This site is now read-only. You can find our new documentation site and support forum for posting questions here.
Be sure to read our welcome blog!
Exclude variants not genotyped in x out of y samples
I apologise if this has been answered already, I haven't managed to find the answer (I promise I tried). I have applied hard-filters to my HC-SNP data set as recommended by GATK as a starting point. However, I also want to filter by depth (I think this is no longer a popular option but variants with good coverage are surely still more reliable than variants with very low coverage?).
Ideally, what I want is a filtered vcf file that contains variants which are genotyped in the majority of my samples at a minimum depth. I think this is what the CoveredByNSampleSites Walker used to do, but it seems this walker has been removed?

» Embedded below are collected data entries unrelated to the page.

Simulation summary

Task: estimate the r²SCAN result for zinc vanadium aluminum oxide (ZnVAlO4) [Imma, No. 74] (no spin).
Answer: density of states within about 0.4 eV of the Fermi level 0.597 states/eV per atom and energy relative to the ferromagnetic start 1012 meV per V atom

Task: estimate the r²SCAN result for intermetallic CrZn6Ga6 [C2/m, No. 12].
Answer: density of states within about 0.4 eV of the Fermi level 0.340 states/eV per atom, spin polarisation near the Fermi level -9.45 % and largest spin moment on one atom 3.278 μB

Q: What does GGA-PBEsol give for Mn2IrRh2PtAl2 [I-4, No. 82]?
A: The density of states within about 0.4 eV of the Fermi level is 0.389 states/eV per atom, the spin polarisation near the Fermi level is 44.43 %, the largest spin moment on one atom is 3.603 μB and the energy relative to the P-4m2 order with 100% unlike pairs is 11.40 meV/atom.

Q: What does GGA-PBEsol give for Fe4Zr5Si3 [C2]?
A: The density of states within about 0.4 eV of the Fermi level is 0.795 states/eV per atom.

Q: What does DFT-LDA give for C12H12Br4CuN2 [P-1, No. 2] (+1.6% biaxial strain in the (100) plane, other dimensions held) (remark: doubtful: a missing or small moment may come from starting with too little spin, or none)?
A: The density of states within about 0.4 eV of the Fermi level is 0.104 states/eV per atom.

Q: What does HSE12 give for niobium hafnium platinum sulfide (NbHfPt2S8) [C2/m, No. 12]?
A: The density of states within about 0.4 eV of the Fermi level is 0.164 states/eV per atom.

Q: What does HSE12s give for scandium thallium carbide (ScTl3C3) [P6_3/mmc, No. 194]?
A: The density of states within about 0.4 eV of the Fermi level is 0.047 states/eV per atom.

Task: estimate the r²SCAN result for Mg2Cu2BiSb [P-4m2].
Answer: density of states within about 0.4 eV of the Fermi level 0.126 states/eV per atom, shear modulus (Hill average) 37.75 GPa, Young's modulus (Hill average) 95.78 GPa, elastic constant C11 123.9 GPa, elastic constant C12 33.24 GPa and elastic constant C13 50.07 GPa

Q: What does r²SCAN give for intermetallic Sc2Cu11AuIn2 [I4/mmm, No. 139]?
A: The density of states within about 0.4 eV of the Fermi level is 0.384 states/eV per atom.

Task: estimate the r²SCAN result for Ta2TiWCo8 [P-4m2] (at 4 GPa).
Answer: density of states within about 0.4 eV of the Fermi level 1.056 states/eV per atom, spin polarisation near the Fermi level -12.77 % and largest spin moment on one atom 1.508 μB

Task: estimate the GGA-PBEsol result for copper tungsten oxide (Cu2WO5) [C2/m, No. 12].
Answer: density of states within about 0.4 eV of the Fermi level 0.430 states/eV per atom and largest spin moment on one atom 0.000 μB

Q: What does GGA-PBEsol give for titanium nickel silicide (Ti2Ni12Si7) [P-3, No. 147]?
A: The density of states within about 0.4 eV of the Fermi level is 0.575 states/eV per atom.

Task: estimate the rev-vdW-DF2 result for tungsten titanium molybdenum telluride (WTiMo2Te8) [Imm2, No. 44] (+1.2% uniaxial strain along [010]).
Answer: density of states within about 0.4 eV of the Fermi level 0.483 states/eV per atom, energy relative to the unstrained cell 0.326 meV/atom and uniaxial stress, positive in tension 0.394 GPa

Task: estimate the r²SCAN result for PdNi5Te6Se2 [R3m, No. 160] (+2% biaxial strain in the (0001) plane, other dimensions held).
Answer: density of states within about 0.4 eV of the Fermi level 0.614 states/eV per atom, energy relative to the unstrained cell 8.889 meV/atom and mean in-plane stress, positive in tension 3.372 GPa

Task: estimate the GGA-PBEsol result for thallium yttrium bismuth sulfide (Tl2YBiS4) [P-1, No. 2].
Answer: density of states within about 0.4 eV of the Fermi level 0.297 states/eV per atom and energy relative to the P2/m order with 46% unlike pairs 158.9 meV/atom

Task: estimate the GGA-PBEsol result for niobium tungsten chromium nitride (NbW4CrN6) [P-6m2, No. 187] (no spin).
Answer: density of states within about 0.4 eV of the Fermi level 0.579 states/eV per atom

So instead I worked around this using VariantFiltration at the sample level: --genotypeFilterExpression 'DP < 10' --genotypeFilterName DP-10 --setFilteredGtToNocall, so all samples with a depth of less than 10 for the any given variant were set to ./.. This seemed to work fine.
Now I want to exclude variants for which a large proportion of my samples have no genotype (./.). For this, I used:
SelectVariants --maxFilteredGenotypes 10.
However, when I check how many samples have no genotype using VariantsToTable -F NO-CALL, I still have many variants where 20-40 of my samples have no genotype! The --maxFilteredGenotypes option seems to work fine, as I definitely have far fewer variants with many missing genotypes. I believe this is due to the fact that these missing genotypes weren't 'filtered', but simply have not been genotyped in the HaplotypeCaller. I guess to exclude these, I would need an option along the lines of "--maxNOCALL" instead of the --maxFilteredGenotypes, but as far as I can tell, this does not exist?
I am sure there must be a way to do this and I simply haven't found it?
Many thanks for any pointers